What make Bucket Sort good?


So I stumbled about non-comparison sorting based algorithms bucket sort to be exact and I couldn't exactly get why it is good.

I've a thought but I need somebody to confirm it.

Let's assume I want to sort a 1000 element array.If it were uniformly distributed and bucketed into 10 buckets where each bucket had 100 elements.

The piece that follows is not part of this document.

SiHMe3 adsorbed on bare monoclinic HfO2(-111), coverage 0.76 per nm², intact / rev-vdW-DF2//r2SCAN+rVV10 (remark: not checked against measurements) / adsorption energy (negative if bound): -0.75 eV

sorting 100 element 10 times using n log(n) algorithm = 10 * 100 log(100) = 1000 log(100) = 2000

while sorting 1000 elements using n log(n) algorithm = 1000 log(1000) = 3000

So the algorithm makes use that if n = m + l then (m+l)^2 > m^2 + l^2 and same applies to n log(n) algorithms

so the more uniformly bucketed the data is the better the performance of the bucket sort

Is this right ?

and what would the optimum number of buckets be ? ( I feel it's a space-time trade off thing but also depending on uniformity of the data being sorted)


Solution

  • But you have to take into account that the bucketing step has a complexity of 1000. This gives you:

    • bucket sort: 1000 + 10 * 100 log(100) = 3000
    • comparison sort: 1000 * log(1000) = 3000

    But you can reapply again the bucketing strategy to sort the smaller arrays. This is https://en.wikipedia.org/wiki/Radix_sort .

    The complexity advertised is O(n.w) where w is the number of bits to represent an element. Linear? Better than merge sort? Wait a minute, how big is w usually? Yeah right, for usual sets of stuff, you have to use log(n) bits to represent elements, so back to n log(n).

    As you said this is a time/memory trade of though, and Radix sort is when you have a fixed memory budget (but who doesn't?). If you can grow your memory linearly with the input size, take n buckets and you have a O(n) sort.

    An example reference (there are many!): https://www.radford.edu/nokie/classes/360/Linear.Sorts.html .